At the end of nine innings FCF = GAAP earnings or the balance sheets dont balance.

You are of course absolutely correct over the very long run - provided your GAAP earnings base includes all the special charges for "non-recurring things we recurringly screw up" aka restructuring, disco ops, big goodwill write-downs, etc. I rarely see these things in earnings models.

For instance, did JDSU's $50 billion goodwill write-down make it into the composite S&P earnings stats? I do not know the answer, but I rather doubt it.

Things get even messier on a per share basis. If you have an enterprise that is constantly issuing shares at say $5 strike price for options exercised and then repurchasing an equal number of shares at say $20 market price, the accounting symmetry on a per share basis falls apart, as the $20-$5 differential never shows up in the GAAP model (for most companies, currently), but, alas, the cash is gone out the door never to be received by Mr. Common Shareholder. I realize that most of the definitions of free cash flow wouldn't deduct for share repurchases to maintain a constant outstanding share count in the face of option exercises - but, where's the cash?

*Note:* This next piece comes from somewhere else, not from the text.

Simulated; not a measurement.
{"formula": "Cd(BH4)2", "space_group": "P4_2nm", "property": "infrared spectrum", "method": {"name": "r²SCAN, from the harmonic vibrations at Γ and the Born charges", "program": "dft", "known_error": "In our tests of r²SCAN on 200 measured infrared and Raman lines of 41 crystals, half of the frequencies were within 1.6% and nine in ten within 7%, soft ones worst, but no intensity was compared with a measurement."}, "notes": ["By symmetry, the optical modes are 6B1 + 10B2, seen in Raman spectra alone; 9A1 + 16E, seen in both Raman and infrared spectra; and 6A2, seen in neither.", "Only a few kinds of bond are examined in naming a mode's motion, so it may also stretch others.", "The lines are at their harmonic, transverse frequencies, and a negative one is imaginary. Stability away from Γ wasn't calculated. Intensities are areas, averaged over directions and for a mole of the formula as it's written. A relative one has the largest as 100, and is null where symmetry forbids the line. Brackets give the direction of the field that is absorbed. Only the main shares of the kinetic energy are given.", "Harmonic stretches of bonds to H lie several per cent above the real ones.", "The remaining notes are on the crystal's structure and ground state.", "The gap in r²SCAN is typically 20 to 30% too narrow, by our tests."], "caution": "Some of these results are doubtful; see the notes after them.", "values": {"infrared_active_lines": 25, "strongest_line_cm-1": null, "as_calculated_for_the_unstable_structure": {"strongest_line_cm-1": 2258, "its_intensity_km_per_mol": 1462, "total_intensity_km_per_mol": 4189, "highest_polar_longitudinal_frequency_cm-1": 2548, "lines": [{"frequency_cm-1": -163, "symmetry": "A2", "relative_intensity": null, "raman_active": false, "kinetic_energy": "H 94%", "motion": "turns BH₄ groups"}, {"frequency_cm-1": -92, "symmetry": "B1", "relative_intensity": null, "raman_active": true, "kinetic_energy": "H 85%", "motion": "turns BH₄ groups"}, {"frequency_cm-1": -59, "symmetry": "E (⊥ c)", "relative_intensity": 3, "raman_active": true, "kinetic_energy": "H 71%, Cd 22%", "motion": "turns BH₄ groups"}, {"frequency_cm-1": 76, "symmetry": "E (⊥ c)", "relative_intensity": 5, "raman_active": true, "kinetic_energy": "Cd 45%, H 31%, B 24%"}, {"frequency_cm-1": 85, "symmetry": "B1", "relative_intensity": null, "raman_active": true, "kinetic_energy": "H 54%, B 46%", "motion": "shifts BH₄ groups"}, {"frequency_cm-1": 99, "symmetry": "B2", "relative_intensity": null, "raman_active": true, "kinetic_energy": "Cd 97%"}, {"frequency_cm-1": 126, "symmetry": "E (⊥ c)", "relative_intensity": 6, "raman_active": true, "kinetic_energy": "Cd 43%, B 40%, H 17%"}, {"frequency_cm-1": 134, "symmetry": "A1 (∥ c)", "relative_intensity": 4, "raman_active": true, "kinetic_energy": "B 65%, H 21%", "motion": "shifts BH₄ groups"}, {"frequency_cm-1": 140, "symmetry": "E (⊥ c)", "relative_intensity": 0, "raman_active": true, "kinetic_energy": "B 62%, H 34%", "motion": "shifts BH₄ groups"}, {"frequency_cm-1": 207, "symmetry": "B2", "relative_intensity": null, "raman_active": true, "kinetic_energy": "B 72%, H 28%", "motion": "shifts BH₄ groups"}, {"frequency_cm-1": 226, "symmetry": "A2", "relative_intensity": null, "raman_active": false, "kinetic_energy": "B 72%, H 28%", "motion": "shifts BH₄ groups"}, {"frequency_cm-1": 260, "symmetry": "A1 (∥ c)", "relative_intensity": 8, "raman_active": true, "kinetic_energy": "H 49%, B 46%", "motion": "shifts BH₄ groups"}, {"frequency_cm-1": 289, "symmetry": "E (⊥ c)", "relative_intensity": 10, "raman_active": true, "kinetic_energy": "H 53%, B 42%"}, {"frequency_cm-1": 350, "symmetry": "B1", "relative_intensity": null, "raman_active": true, "kinetic_energy": "H 83%, B 17%", "motion": "turns BH₄ groups"}, {"frequency_cm-1": 393, "symmetry": "B2", "relative_intensity": null, "raman_active": true, "kinetic_energy": "H 62%, B 36%"}, {"frequency_cm-1": 401, "symmetry": "E (⊥ c)", "relative_intensity": 9, "raman_active": true, "kinetic_energy": "H 89%", "motion": "turns BH₄ groups"}, {"frequency_cm-1": 443, "symmetry": "A2", "relative_intensity": null, "raman_active": false, "kinetic_energy": "H 99%", "motion": "turns BH₄ groups"}, {"frequency_cm-1": 447, "symmetry": "E (⊥ c)", "relative_intensity": 8, "raman_active": true, "kinetic_energy": "H 68%, B 30%"}, {"frequency_cm-1": 520, "symmetry": "B2", "relative_intensity": null, "raman_active": true, "kinetic_energy": "B 50%, H 50%", "motion": "shifts BH₄ groups"}, {"frequency_cm-1": 525, "symmetry": "A1 (∥ c)", "relative_intensity": 5, "raman_active": true, "kinetic_energy": "H 72%, B 26%", "motion": "turns BH₄ groups"}, {"frequency_cm-1": 1022, "symmetry": "E (⊥ c)", "relative_intensity": 0, "raman_active": true, "kinetic_energy": "H 86%", "motion": "bends BH₄ groups"}, {"frequency_cm-1": 1030, "symmetry": "A1 (∥ c)", "relative_intensity": 0, "raman_active": true, "kinetic_energy": "H 84%, B 16%", "motion": "bends BH₄ groups"}, {"frequency_cm-1": 1033, "symmetry": "B2", "relative_intensity": null, "raman_active": true, "kinetic_energy": "H 86%", "motion": "bends BH₄ groups"}, {"frequency_cm-1": 1057, "symmetry": "B1", "relative_intensity": null, "raman_active": true, "kinetic_energy": "H 90%", "motion": "bends BH₄ groups"}, {"frequency_cm-1": 1060, "symmetry": "A2", "relative_intensity": null, "raman_active": false, "kinetic_energy": "H 89%", "motion": "bends BH₄ groups"}, {"frequency_cm-1": 1067, "symmetry": "E (⊥ c)", "relative_intensity": 0, "raman_active": true, "kinetic_energy": "H 89%", "motion": "bends BH₄ groups"}, {"frequency_cm-1": 1162, "symmetry": "A2", "relative_intensity": null, "raman_active": false, "kinetic_energy": "H 99%", "motion": "bends BH₄ groups"}, {"frequency_cm-1": 1169, "symmetry": "E (⊥ c)", "relative_intensity": 0, "raman_active": true, "kinetic_energy": "H 98%", "motion": "bends BH₄ groups"}, {"frequency_cm-1": 1179, "symmetry": "B1", "relative_intensity": null, "raman_active": true, "kinetic_energy": "H 99%", "motion": "bends BH₄ groups"}, {"frequency_cm-1": 1184, "symmetry": "E (⊥ c)", "relative_intensity": 26, "raman_active": true, "kinetic_energy": "H 86%", "motion": "bends BH₄ groups"}, {"frequency_cm-1": 1209, "symmetry": "A1 (∥ c)", "relative_intensity": 11, "raman_active": true, "kinetic_energy": "H 86%", "motion": "bends BH₄ groups"}, {"frequency_cm-1": 1220, "symmetry": "B2", "relative_intensity": null, "raman_active": true, "kinetic_energy": "H 90%", "motion": "bends BH₄ groups"}, {"frequency_cm-1": 1333, "symmetry": "E (⊥ c)", "relative_intensity": 0, "raman_active": true, "kinetic_energy": "H 99%", "motion": "bends BH₄ groups"}, {"frequency_cm-1": 1342, "symmetry": "B2", "relative_intensity": null, "raman_active": true, "kinetic_energy": "H 99%", "motion": "bends BH₄ groups"}, {"frequency_cm-1": 1351, "symmetry": "A1 (∥ c)", "relative_intensity": 0, "raman_active": true, "kinetic_energy": "H 100%", "motion": "bends BH₄ groups"}, {"frequency_cm-1": 2258, "symmetry": "E (⊥ c)", "relative_intensity": 100, "raman_active": true, "kinetic_energy": "H 93%", "motion": "stretches B–H antisymmetrically"}, {"frequency_cm-1": 2323, "symmetry": "E (⊥ c)", "relative_intensity": 26, "raman_active": true, "kinetic_energy": "H 97%", "motion": "stretches B–H"}, {"frequency_cm-1": 2326, "symmetry": "A1 (∥ c)", "relative_intensity": 22, "raman_active": true, "kinetic_energy": "H 96%", "motion": "stretches B–H"}, {"frequency_cm-1": 2329, "symmetry": "B2", "relative_intensity": null, "raman_active": true, "kinetic_energy": "H 99%", "motion": "stretches B–H symmetrically"}, {"frequency_cm-1": 2351, "symmetry": "A1 (∥ c)", "relative_intensity": 5, "raman_active": true, "kinetic_energy": "H 95%", "motion": "stretches B–H"}, {"frequency_cm-1": 2365, "symmetry": "B2", "relative_intensity": null, "raman_active": true, "kinetic_energy": "H 93%", "motion": "stretches B–H antisymmetrically"}, {"frequency_cm-1": 2367, "symmetry": "B1", "relative_intensity": null, "raman_active": true, "kinetic_energy": "H 90%", "motion": "stretches B–H antisymmetrically"}, {"frequency_cm-1": 2377, "symmetry": "A2", "relative_intensity": null, "raman_active": false, "kinetic_energy": "H 90%", "motion": "stretches B–H antisymmetrically"}, {"frequency_cm-1": 2378, "symmetry": "E (⊥ c)", "relative_intensity": 16, "raman_active": true, "kinetic_energy": "H 90%", "motion": "stretches B–H antisymmetrically"}, {"frequency_cm-1": 2537, "symmetry": "A1 (∥ c)", "relative_intensity": 21, "raman_active": true, "kinetic_energy": "H 91%", "motion": "stretches B–H antisymmetrically"}, {"frequency_cm-1": 2544, "symmetry": "E (⊥ c)", "relative_intensity": 0, "raman_active": true, "kinetic_energy": "H 92%", "motion": "stretches B–H antisymmetrically"}, {"frequency_cm-1": 2557, "symmetry": "B2", "relative_intensity": null, "raman_active": true, "kinetic_energy": "H 91%", "motion": "stretches B–H antisymmetrically"}]}}, "structure": {"cell": {"a": 6.014, "c": 5.771}, "sites": [["Cd", "2a", 0, 0, 0], ["B", "4c", 0.2291, 0.2291, 0.2683], ["H", "4c", 0.2042, 0.2042, 0.4733], ["H", "4c", 0.3669, 0.3669, 0.2016], ["H", "8d", 0.054, 0.3017, 0.1892]], "relaxed_in": "r²SCAN", "starting_structure": "a calculated one from the Materials Project"}, "ground_state": {"method": "r²SCAN", "program": "dft", "energy_above_hull_meV_per_atom": 34, "magnetic_order": "none"}, "notes_on_the_results": {"notes": ["No line or strength counts as a value, since the structure is unstable.", "The Born charges, as means over directions and each element's atoms, are 2.22 for Cd, 0.07 for B and −0.30 for H. A line's dipole needn't follow from the mean Born charges, since their principal values run from −0.93 to −0.03 for H.", "An imaginary frequency means that in r²SCAN the crystal would distort along that vibration. Moving the atoms along the vibration at 163i cm⁻¹ would lower the space group to P4_2."]}, "run_times": {"this_property": ["r²SCAN DFPT Γ-point phonons, permittivity and Born charges with their ground state (22 atoms, 48 k-points, further k-points of its own for the field's response): 46 s on 16 vCPUs (Intel Xeon)."]}}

Where have all the dollars gone?
Long time passing.
Where have all the dollars gone?
CEO's picked them, every one
When will they ever learn?
When will they, e-ver learn?


Apologies to Pete Seeger



To: paul_philp who wrote (52179)7/18/2002 1:20:07 AM
From: Stock Farmer  Read Replies (1) | Respond to of 54805
 
Paul - no need for a study.

FCF = GAAP Earnings - Assets Acquired + Depreciation

At the end of nine innings, the sum of (Depreciation - Assets Acquired) had better be equal to zero. Either that or you have (a) Assets that don't depreciate, or (b) Depreciation of assets that never existed.

Thus FCF = GAAP earnings. Sans Study.

In one's computation for Free Cash Flow, important to look at cash and non-cash capital acquisition costs. Such as when a company purchases assets (like another company's IP etc.) for stock.